8. 50 Bowery
Photos courtesy Chrysalis Archaeological Consultants
Depending on the decade, or century, pedestrians walking by 50 Bowery in Chinatown may have passed a tavern, a beer garden, a theatre, a Popeye’s or a Duane Reade. The address originally belonged to the Bull’s Head Tavern, a popular watering hole for merchants, butchers and cattle brokers in the mid-1700s. The Bull’s Head Tavern became infamous when George Washington led troops there to celebrate the withdrawal of English colonials from New York in 1783. After many reincarnations 50 Bowery is now a 22-story hotel built by the Chu family, a prominent real-estate force with roots in Chinatown that date back to 1949 when Joseph Chu settled in the area. Since 50 Bowery sits on a spectacular fossil record of Chinatown, construction at the site was controversial, but the Chu family are fascinated with the history of Chinatown and are longtime supporters of The Museum of Chinese in America, MOCA. Alex Chu told Voices of New York, “We want to give back to the neighborhood. And 50 Bowery is a platform for us to do so.”
Before the construction of Hotel 50 Bowery took place, an excavation of the site was conducted and archaeological documentation done by Chrysalis Archaeological Consultants uncovered a plethora of historical artifacts. Many glass bottles that used to hold a myriad of substances were found at the site including bottles from a German mineral water company, Brooklyn-based North American Brewing Company and a kefir-like milk drink called Zoolak. The team also dug up plates and colorful tiles from the historic Atlantic Garden beer garden. The Chrysalis team were inspired by their finds to concoct their own bitters based on historic recipes.
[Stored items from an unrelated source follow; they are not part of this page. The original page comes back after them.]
First-principles data

EAM (force field) predicts that Fe2Pt3Ni3 (Pmmm) has a cell volume per atom of 12.1 Å³/atom.
DFT-PBEsol predicts that MnFePt3Ni3 (P-4m2) has an E_form of -0.19 eV per atom.
DFT-PBE predicts that Rb3AuO2 (R-3c) has a mass density of 5.106 g/cc, a mean distance to the closest neighbouring atom of 2.459 Å, a lattice parameter along the a axis of 8.344 Å, a lattice constant c of 15.71 Å and an average Rb-site bond length (2 nearest neighbors) of 2.888 Å.
DFT-r2SCAN predicts that InP (+2.4% shear deformation between [110] and [001]) has an E_strained − E_unstrained of 2.125 meV/atom and a shear stress σ_s of 1.101 GPa.
DFT-PBE predicts that CoNiAl2 (P4/mmm) has a net magnetization of 0.13 μB/atom.
LDA+U gives sulvanite-type Cu3TaSe4 (uniaxially strained by +2.4% along [111], zero transverse strain) a CBM effective mass of 0.98 m_e.
DFT-PBEsol gives Ta2O5 (Pbam) ((001) plane strained biaxially by -3%, remaining dimensions unchanged) (remark: without LO-TO splitting) a top zone-centre optical mode of 1036 cm⁻¹.
PBE+D3(BJ) gives Ga3PAs2 (P3m1) an E_form of -0.32 eV per atom.
DFT-PBEsol gives Mn2PCl (P3m1) (spins alternating (11-20) planes) a DOS within ~0.2 eV of E_F of 0.598 states/eV per atom, a largest local magnetic moment (spin contribution) of 3.286 μ_B and an E − E_FM (FM-initialized reference) of -121.6 meV per Mn atom.
MACE-MPA-0 (machine-learned potential) gives TaWCSi (C2/m) an E_form of -0.19 eV per atom.
PET-OMAD-S (machine-learned potential) gives alpha-GeTe ((0001) biaxial strain, ε = +1.5%) an E_strained − E_unstrained of 2.627 meV/atom and a mean in-plane stress σ_∥ (positive = tensile) of 1.067 GPa.
DFT (LDA) predicts that 1T-CrSe2 has a DOS within ~0.2 eV of E_F of 0.627 states/eV per atom, a Fermi velocity averaged over the Fermi surface of 3.521 10⁵ m/s, a spin polarization near E_F of 68.36 % and a largest local magnetic moment (spin contribution) of 2.675 μ_B.
DFT (LDA) predicts that Cd5ZnTe6 (P3m1) ((11-20) biaxial strain, ε = +0.75%) has a lattice parameter along the a axis of 4.496 Å, a lattice constant c of 22.34 Å, a mass density of 5.958 g/cc, a mean distance to the closest neighbouring atom of 2.741 Å, a minimum first-shell distance around Zn of 2.625 Å and a distance from zinc to the furthest atom in its first coordination sphere of 2.707 Å.
DFT (LDA) gives a 2D form of TaS2 a DOS within ~0.2 eV of E_F of 0.493 states/eV per atom.
DFT-PBE gives Cd2HgZnSe4 (P3m1) a cell volume per atom of 28.5 Å³/atom.
rev-vdW-DF2 predicts that VMoSe3Te (P3m1) has a mass density of 6.589 g/cc, a mean distance to the closest neighbouring atom of 2.548 Å, a lattice parameter along the a axis of 3.368 Å, a lattice constant c of 13.12 Å and an average V-site bond length (6 nearest neighbors) of 2.581 Å.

Computed values

- hexagonal titanium ruthenium carbide (Ti2RuC) (P6_3/mmc): HSE06 (remark: without LO-TO splitting) highest zone-center phonon 614 cm-1
- triclinic C6H4S4 (P-1), at 1.5 GPa: rVV10 (remark: without LO-TO splitting) highest zone-center phonon 3156 cm-1
- C7H9N (C2/c), at 6 GPa: HSE06+D3 (remark: without LO-TO splitting) highest zone-center phonon 3236 cm-1
- cubic sodium calcium thallium silicide (NaCaTlSi) (F-43m): GGA-PBEsol (remark: without LO-TO splitting) highest zone-center phonon 185 cm-1
- V6SnPb (Pm-3): GGA-PBEsol (remark: without LO-TO splitting) highest zone-center phonon 258 cm-1
- monoclinic XeC2O4F2 (C2/m), at 1 GPa: r²SCAN+D3(BJ) (remark: without LO-TO splitting) highest zone-center phonon 2382 cm-1
- C14H4I6N4 (P-1): rVV10 (remark: without LO-TO splitting) highest zone-center phonon 3103 cm-1
- tetragonal strontium titanium platinum oxide (Sr2TiPtO6) (I4/m): SevenNet-l3i5+D3(BJ) (machine-learned potential) (remark: without LO-TO splitting) highest zone-center phonon 766 cm-1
SevenNet-0 (machine-learned potential) run on TaMoCN [P3m1] finished: average volume per atom = 10.9 Å3/atom
HSE06+D3 run on C6H8N10O10 [P-1] finished: maximum distance from H to its first-shell neighbors = 1.028 Å
r²SCAN run on LiRuBi2O6 [R3] (remark: not the ground state) finished: direction-averaged hole mass mh (harmonic mean) = 1.286 m0, maximum atom-resolved spin moment = 1.958 μB
rev-vdW-DF2 run on VNbS2Se2 [P-3m1] finished: net magnetic moment μ = 0.09 Bohr magnetons per atom
r²SCAN run on Nb4Al [Fmmm], +1.5% strain applied along the [001] axis finished: maximum distance from Nb to its first-shell neighbors = 3.386 Å, strain averaged over the two transverse directions = -0.416 %
SevenNet-l3i5 (machine-learned potential) run on Pb2In2O5 [Immm] (remark: without LO-TO splitting) finished: highest optical phonon frequency at Γ = 798 cm-1
HSE run on Mg2Co3Ga [R-3m] finished: DOS near EF (about ±0.2 eV) = 0.201 states/eV per atom, spin polarization P close to the Fermi level = 32.02 %, maximum atom-resolved spin moment = 2.019 μB
r2SCAN+rVV10 run on CO2 [Pbcn] finished: calculated band-gap energy = 7.23 eV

When Mg6SnO8 (Fm-3m) is calculated with DD-RSH-CAM, the calculated width of the largest electronic gap close to EF is 7.607 eV and the calculated gap between the highest occupied and lowest unoccupied levels is 7.607 eV.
First-principles data

According to HSE06 on r2SCAN geometries, a Ga atom (bonded to 4 O; 3.42 Å from the defect) at an O vacancy (charge +2; the missing O was bonded to 1 In and 3 Zn; nearest metals Zn at 2.0 Å, Zn at 2.1 Å, In at 2.3 Å, Zn at 2.6 Å and In at 3.2 Å) in InGaZnO4 in the amorphous phase (remark: such values missed their lab check; a learned potential made the glass) has a C_Q(⁷¹Ga) of -19.5 MHz.
At the r²SCAN level, a Ga atom (bonded to 4 O; 3.99 Å from the defect) at an O vacancy holding two H (charge 0; as two H on metals; the missing O was bonded to 2 Ga and 1 Zn; nearest metals Ga at 1.7 Å, Zn at 1.9 Å, Ga at 2.9 Å, Zn at 3.4 Å and Zn at 3.6 Å) in amorphous Ga-Zn oxide (Ga:Zn = 1:5) (remark: such values missed their lab check; a learned potential made the glass; includes a lasting rearrangement of the glass) shows a C_Q(⁷¹Ga) of 21.0 MHz and a quadrupolar asymmetry parameter ηQ of 0.84.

In addition to the treasures found in the ground, there was an 1826 time capsule sealed on-site during the construction of the theater but was never found.
At the behest of MOCA, the Chus put together a time capsule that was placed at the foundation of their hotel. The capsule contains some items from the excavation such as an empty bottle of Dr. J. Hostetter’s bitters and contemporary pieces of life in Chinatown such as copies of Sing Tao Daily, The New York Times and Time magazine, menus of Chinese restaurants, and some Golden Venture and 9/11-related collections from MOCA.
MOCA will permanently occupy a 1,500-square-foot exhibition space on the second floor of the hotel where visitors can view items from the excavation of 50 Bowery for free. The aptly named “Heart of Chinatown” exhibit connects visitors to the culture and the history of the surrounding community.